## Posted By

davince on 06/23/11

# Hashing function for C

/ Published in: C

The General Hash Functions Library has the following mix of additive and rotative general purpose string hashing algorithms.

• RS Hash Function A simple hash function from Robert Sedgwicks Algorithms in C book. I've added some simple optimizations to the algorithm in order to speed up its hashing process.
• JS Hash Function A bitwise hash function written by Justin Sobel
• PJW Hash Function This hash algorithm is based on work by Peter J. Weinberger of AT&T Bell Labs. The book Compilers (Principles, Techniques and Tools) by Aho, Sethi and Ulman, recommends the use of hash functions that employ the hashing methodology found in this particular algorithm.
• ELF Hash Function Similar to the PJW Hash function, but tweaked for 32-bit processors. Its the hash function widely used on most UNIX systems.
• BKDR Hash Function This hash function comes from Brian Kernighan and Dennis Ritchie's book "The C Programming Language". It is a simple hash function using a strange set of possible seeds which all constitute a pattern of 31....31...31 etc, it seems to be very similar to the DJB hash function.
• SDBM Hash Function This is the algorithm of choice which is used in the open source SDBM project. The hash function seems to have a good over-all distribution for many different data sets. It seems to work well in situations where there is a high variance in the MSBs of the elements in a data set.
• DJB Hash Function An algorithm produced by Professor Daniel J. Bernstein and shown first to the world on the usenet newsgroup comp.lang.c. It is one of the most efficient hash functions ever published.
• DEK Hash Function An algorithm proposed by Donald E. Knuth in The Art Of Computer Programming Volume 3, under the topic of sorting and search chapter 6.4.
• AP Hash Function An algorithm produced by me Arash Partow.
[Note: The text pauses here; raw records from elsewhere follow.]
Calculated properties

DFT-PBEsol gives tetragonal NaZnAsO4 (I-4) (remark: without LO-TO splitting) a highest phonon wavenumber at q = 0 (without LO–TO splitting) of 805 cm^-1.
BEEF-vdW gives orthorhombic Cs4Cu3Ag (Pmm2) (remark: without LO-TO splitting) a highest phonon wavenumber at q = 0 (without LO–TO splitting) of 149 cm^-1.
DFT-PBEsol gives rhombohedral Al5As2P3 (R3m) (-1.5% biaxial strain in the (0001) plane) (remark: without LO-TO splitting) a highest phonon wavenumber at q = 0 (without LO–TO splitting) of 460 cm^-1.
DFT-r2SCAN predicts that tetragonal PdPtNi2 (P4/mmm) (on the lattice of FePtNi2) (remark: without LO-TO splitting) has a highest phonon wavenumber at q = 0 (without LO–TO splitting) of 277 cm^-1.
DFT-r2SCAN predicts that Li2TiN2 (P-3m1) (-1.2% uniaxial strain along [1-100]) (remark: without LO-TO splitting) has a highest phonon wavenumber at q = 0 (without LO–TO splitting) of 705 cm^-1.
DFT-r2SCAN predicts that Si4GeSn3 (R3m) (+2% biaxial strain in the (0001) plane, other dimensions held) (remark: without LO-TO splitting) has a highest phonon wavenumber at q = 0 (without LO–TO splitting) of 449 cm^-1.
DFT-PBEsol gives rhombohedral La2CoSn (R3m) (remark: without LO-TO splitting) a highest phonon wavenumber at q = 0 (without LO–TO splitting) of 191 cm^-1.
DFT-PBEsol gives L12 Ni3Sn (Pm-3m) (+1.6% uniaxial strain along [001], other dimensions held) (remark: without LO-TO splitting) a highest phonon wavenumber at q = 0 (without LO–TO splitting) of 255 cm^-1.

I took ideas from all of the above hash functions making a hybrid rotative and additive hash function algorithm based around four primes 3,5,7 and 11. There isn't any real mathematical analysis explaining why one should use this hash function instead of the others described above other than the fact that I tired to resemble the design as close as possible to a simple LFSR. An empirical result which demonstrated the distributive abilities of the hash algorithm was obtained using a hash-table with 100003 buckets, hashing The Project Gutenberg Etext of Webster's Unabridged Dictionary, the longest encountered chain length was 7, the average chain length was 2, the number of empty buckets was 4579.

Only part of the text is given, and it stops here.